◆ Excerpt to read
Hearing:         17 October 2007

and by memoranda dated 26 October 2007,
16 November 2007 and 20 November 2007

Counsel:         M R Colthart for applicant

D E Smyth for respondent

Judgment:      5 September 2008  at 4:30pm

JUDGMENT OF ASSOCIATE JUDGE ABBOTT

This judgment was delivered by me on 5 September 2008 at 4:30pm pursuant to Rule 540(4) of the High Court Rules.

Registrar/Deputy Registrar

Solicitors:

Knight Coldicutt, Private Box 106214, Auckland 1143 for applicant

Stephen McDonald Law, PO Box 26686, Greenlane, Auckland 1344 for respondent

WEST END ROAD NOMINEE LIMITED V  ATMORE HC AK CIV 2007-404-003488 5 September 2008

[1]      West End Road Nominee Limited (West End) applies to set aside a statutory demand issued by Robert Graeme Atmore (Robert Atmore) seeking payment of

$122,193.91.  The sum demanded is claimed to be the balance due of a loan made to West End in 2002.   Robert Atmore says the loan was to help fund West End’s purchase of land in West End Road, Herne Bay, Auckland, on which West End subsequently constructed four apartments.

[2]      West End says that the statutory demand should be set aside on two grounds. First, it says that it no longer has any effect because time for compliance with the demand was not extended and the statutory time frame for bringing a liquidation proceeding based on it has expired.   Secondly it contends that there is a genuine dispute as to whether there was a loan (and therefore whether any debt is owing or due) and as to whether it is recoverable (due to lack of disclosure under the Credits Contracts Act 1981).

◆ Brief 1
Based on the West End Road judgment, decide whether each statement agrees with the text. Reply yes or no to each and quote the words that settle it.
(a) The judgment was delivered on the same day as the hearing.
(b) West End built four apartments on the land in Herne Bay.
(c) West End accepts that the statutory demand still has effect.
◆ Brief 2
What sum does the statutory demand described in the West End Road judgment seek?
◆ Brief 3
List the dates of all the memoranda given in the West End Road judgment.

◆ Exercise data
Computed values

r2SCAN+rVV10 with HSE06 band edges gives I4/mcm Mo5Si3(100) on Ia-3 Sc2O3(100) (remark: this method failed a lab check: a barrier's change between two metals on one substrate) a Schottky barrier Φn of 1.41 eV and a Schottky barrier Φp of 4.27 eV. r2SCAN+rVV10 with HSE06 band edges gives a film of Ta₂C(10-10) (P-3m1) on Ga₂O₃(10-11) (R-3c) (remark: this method failed a lab check: a barrier's change between two metals on one substrate) a Schottky barrier Φn of 0.35 eV and a Schottky barrier Φp of 4.29 eV. r2SCAN+rVV10 with HSE06 band edges predicts that F-43m HfPdSn(110) on P42/mnm FeGa3(101) has a valence band lineup (film measured from the substrate) of 0.39 eV and a conduction band lineup (film measured from the substrate) of 0.05 eV. r²SCAN gives I in Pd at 600 K a grain-boundary segregation free energy ΔG_seg of -0.722 eV, a segregation energy at the most favorable site of -1.029 eV and a volume change per dissolved impurity atom of 7.982 Å3. r²SCAN gives La_Ti substitutional defect at the Si(110)/C49-TiSi₂(021) interface (at a coverage of 1.19 × 10¹⁴ atoms cm⁻²) (remark: the contact is strongly strained; an idealized interface; this method failed its lab check) a total energy with the impurity replacing Si in the interior of Si minus that with it at the main interface site of 4.41 eV, an energy difference between the impurity replacing titanium in the third atomic layer of C49-TiSi₂ and the impurity at the main interface site of 0.00 eV and an energy cost of moving the impurity from the main interface site to a substitutional Ti site in the bulk of C49-TiSi₂ of 3.31 eV. r2SCAN+rVV10 with HSE06 band edges gives the La₂Hf₂O₇(110) (Fd-3m)/Sr₃BiN(110) (Pm-3m) heterojunction a valence band lineup (film measured from the substrate) of -4.05 eV and a conduction band lineup (film measured from the substrate) of 1.13 eV. r2SCAN+rVV10 predicts that R-3 Zn2SiO4(11-20) on Pca21 ZrO2(110) has a work of separation W_sep of 1.67 J/m2, a minimum distance across the interface d_min of 1.99 angstrom and an interfacial dipole shift of 1.92 eV. r2SCAN+rVV10 predicts that Pm-3m TiTc(100) on P4/mmm FePt(001) has a work of separation W_sep of 4.66 J/m2, a minimum distance across the interface d_min of 2.40 angstrom and a work function of the film minus that of the substrate of -0.30 eV. r2SCAN+rVV10 predicts that the Cu₃Au(111)/AlN(11−20) (wurtzite structure) interface has an interfacial separation of 2.09 angstrom. r2SCAN+rVV10 with HSE06 band edges gives the PrOBr(001) (P4/nmm)/Sr₃As₄(110) (Fdd2) heterojunction (remark: 4f levels left out) a valence band lineup (film measured from the substrate) of -3.09 eV and a conduction band lineup (film measured from the substrate) of 1.16 eV. r2SCAN+rVV10 with HSE06 band edges gives a film of Pd₇Se₂(001) (P2₁/c) on LaCuOSe(101) (P4/nmm) (remark: this method failed a lab check: a barrier's change between two metals on one substrate) a Schottky barrier Φn of 1.86 eV and a Schottky barrier Φp of 0.76 eV. r2SCAN+rVV10 predicts that InN(11-20) (P6₃mc) covered by PbS(100) (Fm-3m) has a work of separation W_sep of 1.64 J/m2, a minimum distance across the interface d_min of 2.38 angstrom and an interfacial dipole shift of -0.18 eV. r2SCAN+rVV10 with HSE06 band edges gives the Lu₂SiO₅(10-1) (C2/c)/KHgF₃(100) (Pm-3m) heterojunction a valence band lineup (film measured from the substrate) of 0.37 eV and a conduction band lineup (film measured from the substrate) of 4.72 eV. r2SCAN with HSE06 band edges gives crystalline Ta on amorphous HfSiO4 with 7 O/nm² between them (remark: a learned potential made the glass; doubtful) a Schottky barrier Φp of 4.571 eV. HSE06 with spin–orbit coupling predicts that Hg₀.₁₂₅Cd₀.₈₇₅S₀.₁₂₅Te₀.₈₇₅/Cd₀.₃₇₅Hg₀.₆₂₅Te (substrate: CdTe(001)) has a conduction band lineup (second layer measured from the first layer) of -0.426 eV, a valence band lineup (first layer measured from the second layer) of -0.252 eV, a calculated energy gap of the first layer of 0.888 eV and a calculated energy gap of the second layer of 0.210 eV. r2SCAN+rVV10 predicts that AgInS₂(101) (I-42d) covered by BaH₂(001) (Pnma) has a work of separation W_sep of 0.98 J/m2, a minimum distance across the interface d_min of 1.76 angstrom and an interfacial dipole shift of -2.32 eV. a dielectric-dependent hybrid with spin–orbit coupling gives Ca₀.₅Pb₀.₅Hf₀.₇₅Ti₀.₂₅O₃/BiLuO₃ (substrate: LaAl₀.₂₅Lu₀.₇₅O₃(001)) a valence band lineup (first layer measured from the second layer) of -0.027 eV, a calculated energy gap of the first layer of 3.356 eV and a calculated energy gap of the second layer of 3.550 eV. r²SCAN predicts that largely disordered BeHf on amorphous Al2O3 (remark: a learned potential made the glass) has a vacuum work function of the separated metal slab of 3.537 eV and a work of adhesion Wad for rigid separation of 4.110 J/m2. HSE06 with spin–orbit coupling gives In₀.₆₂₅Al₀.₃₇₅As₀.₈₇₅Sb₀.₁₂₅/Al₀.₅Ga₀.₅As₀.₅Sb₀.₅ (substrate: InAs(001)) a conduction band lineup (second layer measured from the first layer) of 0.583 eV, a valence band lineup (first layer measured from the second layer) of -0.220 eV, a calculated energy gap of the first layer of 0.715 eV and a calculated energy gap of the second layer of 1.079 eV. r2SCAN+rVV10 predicts that Ba₃P₁₄(010) (P2₁/c) covered by PtSb(10-11) (P6₃/mmc) has a minimum distance across the interface d_min of 2.26 angstrom and an interfacial dipole shift of 0.47 eV. r²SCAN gives Au(001)/GaAs(001) contact with Pt substituted for Au at the interface (at a coverage of 0.78 × 10¹⁴ atoms cm⁻²) (remark: an idealized interface; this method failed its lab check on Si and Ge) a solute segregation energy ΔE_seg referenced to a bulk-like site in Au of -0.37 eV and an electron Schottky barrier height shift, doped minus undoped of 0.00 eV. r2SCAN+rVV10 predicts that ZnGa₂O₄(110) (Fd-3m) covered by BAs(110) (F-43m) has a work of separation W_sep of 1.88 J/m2, a minimum distance across the interface d_min of 1.41 angstrom and an interfacial dipole shift of 0.17 eV. r2SCAN+rVV10 gives the TiN(110)–1L-GaTe interface a work of adhesion W_adh for rigid separation of 1.039 J/m2, an interfacial spacing of 2.684 angstrom, a work function Φ of the contact of 3.058 eV and a change in E_vac after adding the 2D layer of 0.927 eV. r2SCAN with HSE06 band edges predicts that a Be contact to F-terminated diamond(111) (remark: this method failed its lab check) has a Schottky barrier Φn of 1.98 eV and a Schottky barrier Φp of 3.32 eV. r2SCAN+rVV10 with HSE06 band edges gives the InGaSb₂(100) (P-4m2) [zincblende (110)]/GaP(110) (F-43m) heterojunction a valence band lineup (film measured from the substrate) of 0.95 eV and a conduction band lineup (film measured from the substrate) of -1.15 eV. r2SCAN+rVV10 gives the TaS₂–1L-ZrSe₂ interface a work of adhesion W_adh for rigid separation of 0.267 J/m2, an interfacial spacing of 3.307 angstrom, a work function Φ of the contact of 6.130 eV and a change in E_vac after adding the 2D layer of -0.179 eV. r2SCAN+rVV10 predicts that CaPtO₃(010) (Cmcm) covered by NbIr(100) (P4/mmm) (remark: this method failed a lab check: work of separation) has a work of separation W_sep of 5.71 J/m2. r2SCAN+rVV10 with HSE06 band edges predicts that a film of ZrRu(100) (Pm-3m) on Tl₂PtCl₆(100) (Fm-3m) (remark: this method failed a lab check: a barrier's change between two metals on one substrate) has a Schottky barrier Φn of 0.56 eV and a Schottky barrier Φp of 2.00 eV. r2SCAN+rVV10 gives the Fe(110)/TiO₂(100) (rutile structure) interface an interfacial separation of 1.38 angstrom. r2SCAN+rVV10 with HSE06 band edges gives P-43m Cu3NbSe4(110) on P-4m2 Ga2AsP(100) [zincblende (110)] a valence band lineup (film measured from the substrate) of -0.27 eV and a conduction band lineup (film measured from the substrate) of 0.12 eV. r²SCAN predicts that ScAl3 on 3C-SiC(110) has an interfacial energy σ of 1.64 J/m2. r2SCAN+rVV10 predicts that the Ni(100)–1L-WSe₂ interface has a work of adhesion W_adh for rigid separation of 1.232 J/m2, an interfacial spacing of 2.227 angstrom, a work function Φ of the contact of 5.077 eV and a change in E_vac after adding the 2D layer of -0.787 eV.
A: The change in ideal work of separation per segregant atom, Rice-Wang thermodynamic model, segregant on the Ru fracture surface (negative if embrittling) is -4.90 eV.

Task: estimate the r2SCAN result for H segregated at the Σ3 (112)[1-10] symmetric tilt grain boundary in fcc Ir (0.72 nm² per solute atom) (remark: only its sign was checked against measurements).
Answer: change in ideal work of separation per segregant atom, Rice-Wang thermodynamic model, segregant remaining at its as-fractured site (negative if embrittling) -1.02 eV and ΔW_sep (solute at its as-cleaved surface site) -0.23 J/m^2

Q: What does PBEsol give for P substituting for Co at the Σ11 (113)[1-10] symmetric tilt grain boundary in fluorite CoSi2 (one solute atom per 0.94 nm²) (remark: not checked against measurements; the fracture surfaces are metastable)?
A: The change in ideal work of separation per segregant atom, Rice-Wang thermodynamic model, segregant remaining at its as-fractured site (negative if embrittling) is -0.53 eV.

Task: estimate the RPBE result for Sc at the Σ3 (111)[1-10] symmetric tilt grain boundary in fcc Cu (one solute atom per 0.66 nm²) (remark: only its sign in r2SCAN was checked against measurements).
Answer: Rice-Wang ΔW_sep per solute, most favorable free-surface site on either side of the fracture (< 0 embrittling) -0.29 eV

Q: What does PBEsol give for Ru substituting for Al at the Σ5 (310)[001] symmetric tilt grain boundary in NiAl with the CsCl structure (0.78 nm² per solute atom) (remark: not checked against measurements)?
A: The change in ideal work of separation per segregant atom, Rice-Wang thermodynamic model, segregant remaining at its as-fractured site (negative if embrittling) is 0.63 eV.

Q: What does PBEsol give for C at the Rh(111)/α-quartz SiO2(0001) coincidence interface with O-terminated SiO2 (0.81 nm² of interface per solute atom, surface cell ratio 13:4, relative rotation 13.9°, residual SiO2 strain -1.5% / -1.5%) (remark: the same calculation in r2SCAN missed its lab check; an idealized interface, with no sites tried inside the SiO2; the fracture surfaces are metastable; the bare oxygen-rich face may have a lower form)?
A: The change in ideal work of separation per segregant atom, Rice-Wang thermodynamic model, segregant on the Rh fracture surface (negative if embrittling) is -0.66 eV.

Q: What does r2SCAN give for Co substituting for Al at the Σ5 (310)[001] symmetric tilt grain boundary in RuAl with the CsCl structure (0.84 nm² per solute atom) (remark: not checked against measurements; the host has moments that may be an artifact)?
A: The Rice-Wang ΔW_sep per solute, most favorable free-surface site on either side of the fracture (< 0 embrittling) is 0.24 eV, the Δ(2γ_int), solute at its most stable site on either fracture surface is 0.05 J/m^2 and the solute segregation energy to the free surface of RuAl, substitutional bulk reference, most favourable site on either fracture surface (negative favours segregation) is 0.00 eV.

Q: What does RPBE give for W substituting for Al at the Σ5 (310)[001] symmetric tilt grain boundary in RhAl with the CsCl structure (0.84 nm² per solute atom) (remark: not checked against measurements)?
A: The change in ideal work of separation per segregant atom, Rice-Wang thermodynamic model, segregant remaining at its as-fractured site (negative if embrittling) is 0.63 eV.

Q: What does r2SCAN give for tin at the coincidence-lattice interface between Cu(111) and the N-terminated (000-1) face of wurtzite-structure AlN (0.72 nm² of interface per solute atom, surface cell ratio 13:9, relative rotation 13.9°, residual AlN strain -2.2% / -2.2%) (remark: this method missed its lab check; an idealized interface, with no sites tried inside the AlN; the fracture surfaces are metastable; the conductor would break within itself first)?

Calculations on a Zn atom occupying a Ga lattice site (next to 3 As and 1 P) in Ga$_{3}$PAs$_{2}$ (P3m1) (site fraction 1/12) with DFT-PBEsol yield an energy of substitution of 0.70 eV. With PBE+D3, we obtain for an In atom occupying a Sn lattice site in SnGe$_{6}$C (P3m1) (site fraction 1/4) (remark: doubtful: it includes the strain energy of another functional's geometry) an energy of substitution of -0.36 eV. Calculations on a Na atom occupying a Ba lattice site in ordered Ba$_{0.5}$Sr$_{0.5}$ (Pm$\bar{3}$m) (site fraction 1/16) with DFT-PBE yield an energy of substitution of 0.22 eV. Calculations on Y at a substitutional site in face-centered cubic lanthanum metal (site fraction 1/27) with PET-OMAD-S (machine-learned potential) yield an energy of substitution of 0.12 eV. With PET-OMat-S+D3(BJ) (machine-learned potential), we obtain for a P atom occupying a Se lattice site (next to 2 Sn and 1 Zr) in SnZrS$_{2}$Se$_{2}$ (Pm) (site fraction 1/8) an energy of substitution of 1.79 eV. With DFT-r2SCAN, we obtain for an O atom occupying a N lattice site (3-fold site) in GaSr$_{6}$N$_{5}$ (P6$_{3}$/mcm) (site fraction 1/10) an energy of substitution of -2.95 eV. Calculations on a Fe atom occupying a W lattice site (site 2 of 2) in MoW$_{2}$NbSe$_{8}$ (Pmm2) (site fraction 1/4) with r2SCAN+rVV10 (remark: doubtful: it includes the strain energy of another functional's geometry) yield an energy of substitution of 1.25 eV. Calculations on a Si atom occupying an Al lattice site in gamma-titanium monoaluminide (P4/mmm) (site fraction 1/16) with PET-MAD-S 1.6 (machine-learned potential) yield an energy of substitution of -0.33 eV. Calculations on a Cl atom occupying a S lattice site (site 3 of 4) in ordered In$_{0.25}$Ga$_{0.75}$S (P3m1) (site fraction 1/16) with rev-vdW-DF2 yield an energy of substitution of 0.44 eV. With r2SCAN+rVV10+SOC, we obtain for a Cl atom occupying a Te lattice site (site 3 of 4) in ordered W$_{0.75}$Mo$_{0.25}$SeTe (Pm) (site fraction 1/8) (remark: doubtful: it includes the strain energy of another functional's geometry) an energy of substitution of -0.86 eV. With DFT-r2SCAN, we obtain for Ta substituting for Nb in L12 NbCo3 (Pm-3m) (1 in 8) (remark: doubtful: it includes the strain energy of another functional's geometry) an energy of substitution of -0.44 eV. Calculations on a Ga atom occupying a Ge lattice site in ordered RuGe$_{0.25}$Si$_{0.75}$ (R3) (site fraction 1/4) with PET-OMAD-S+D3(BJ) (machine-learned potential) yield an energy of substitution of 0.08 eV. Calculations on a Fe atom occupying a Ga lattice site (site 2 of 2) in ordered Ga$_{0.75}$Al$_{0.25}$As (P$\bar{4}$2m) (1-in-12 doping, with -1.2% equibiaxial strain parallel to (001)) with DFT-r2SCAN yield an energy of substitution of 1.64 eV. With MACE-MPA-0+D3(BJ) (machine-learned potential), we obtain for a Ge atom occupying an In lattice site in CuPt-type In$_{0.5}$Ga$_{0.5}$As (site fraction 1/7) an energy of substitution of 0.68 eV. Calculations on a Fe atom occupying a Co lattice site in Co$_{2}$YB$_{2}$ (I4/mmm) (site fraction 1/10) with DFT-PBEsol yield an energy of substitution of 0.22 eV. With DFT-r2SCAN, we obtain for a C atom occupying a N lattice site (next to 1 Cr and 5 Ti) in CrTi$_{3}$N$_{4}$ (P4/mmm) (site fraction 1/16) an energy of substitution of 1.58 eV. With r2SCAN+D3(BJ), we obtain for a Pb atom occupying a Ga lattice site in ordered In$_{0.75}$Ga$_{0.25}$P (P$\bar{4}$3m) (site fraction 1/4) (remark: doubtful: it includes the strain energy of another functional's geometry) an energy of substitution of 1.93 eV. With PBE+D3(BJ), we obtain for a Sc atom occupying a W lattice site in ordered W$_{0.5}$Mo$_{0.5}$Se$_{2}$ (P$\bar{3}$m1) (site fraction 1/6) an energy of substitution of -0.50 eV. Calculations on an Al atom occupying a Si lattice site (site 4 of 6) in ordered Sn$_{0.25}$Ge$_{0.375}$Si$_{0.375}$ (P1) (site fraction 1/12) with DFT-PBE (remark: doubtful: it includes the strain energy of another functional's geometry) yield an energy of substitution of -0.06 eV. Calculations on Y substituting for Mg in MgZn2O3 (Pmm2) (1 in 8) with DFT-r2SCAN yield an energy of substitution of -0.57 eV. Calculations on a K atom occupying a La lattice site (8-fold site) in Pb$_{3}$La$_{5}$ (P6$_{3}$/mcm) (site fraction 1/20) with MACE-MPA-0 (machine-learned potential) yield an energy of substitution of 1.18 eV. Calculations on a Br atom occupying a Te lattice site (site 1 of 3) in PtSeTe (Cm) (site fraction 1/9) with DFT-PBEsol yield an energy of substitution of 0.35 eV. With DFT-r2SCAN, we obtain for a Ge atom occupying an As lattice site (site 5 of 6) in GaB$_{5}$As$_{6}$ (Cm) (site fraction 1/18) an energy of substitution of 0.73 eV. With PW91, we obtain for a Cd atom occupying an In lattice site (site 4 of 4) in ordered InP$_{0.75}$As$_{0.25}$ (R3m) (site fraction 1/16) (remark: doubtful: it includes the strain energy of another functional's geometry) an energy of substitution of 0.87 eV.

Simulation summary

ZrTi2O6 (space group Cm) (at 10 GPa) was studied in CHGNet 0.3.0 (machine-learned potential), where its mean atomic volume equals 11 Å³/atom.

Within PET-OMAD-S (machine-learned potential), intermetallic TiIrCu (space group Cmcm) (under 5 GPa pressure) (remark: without LO-TO splitting) is found to have a highest phonon wavenumber at q = 0 (without LO–TO splitting) of 290 cm-1.

intermetallic Pt8AgAu (space group P2/m) was studied in DFT-LDA (remark: doubtful: it includes the strain energy of another functional's geometry), where its ΔEf equals 0.0 eV atom⁻¹.

Within DFT-LDA, Ga2ZnSeSTe2 (space group P1) is found to have a directional harmonic mean hole mass ⟨1/mh*⟩⁻¹ of 0.242 m0 and an enthalpy of mixing ΔH_mix from the P1 end members ZnGa2S2Te2 and ZnGa2Se2Te2 of 1.150 meV/atom.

First-principles data

[PBE] Na3CuF6 [P2_1/c, #14]: formation energy = -2.25 eV/atom
[r2SCAN] Ca7Mg [Im-3m, #229]: formation energy = 0.03 eV/atom
[r2SCAN] YbNiGa2 [Cmcm, #63]: formation energy = -0.60 eV/atom
[r2SCAN] CuCl [P2_1, #4], without spin polarization: formation energy = -0.51 eV/atom; vs measured: CuCl (F-43m): formation enthalpy = -137.2 kJ/mol
[r2SCAN+rVV10] Ac2ZrSeS4 [Pmc2_1, #26]: formation energy = -2.27 eV/atom
[r2SCAN] Pb3Ta2Se3 [P-6m2, #187], without spin polarization: formation energy = -0.51 eV/atom
[r2SCAN] SrTh2PN5 [I4/mcm]: formation energy = -1.55 eV/atom
[r2SCANh] CsAlTiS4 [I-4, #82]: formation energy = -1.52 eV/atom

◆ Answer section 1
(a) No: "Hearing:         17 October 2007" and "This judgment was delivered by me on 5 September 2008".
(b) Yes: "on which West End subsequently constructed four apartments".
(c) No: "it says that it no longer has any effect".

◆ Answer section 2
$122,193.91

◆ Answer section 3
- 26 October 2007
- 16 November 2007
- 20 November 2007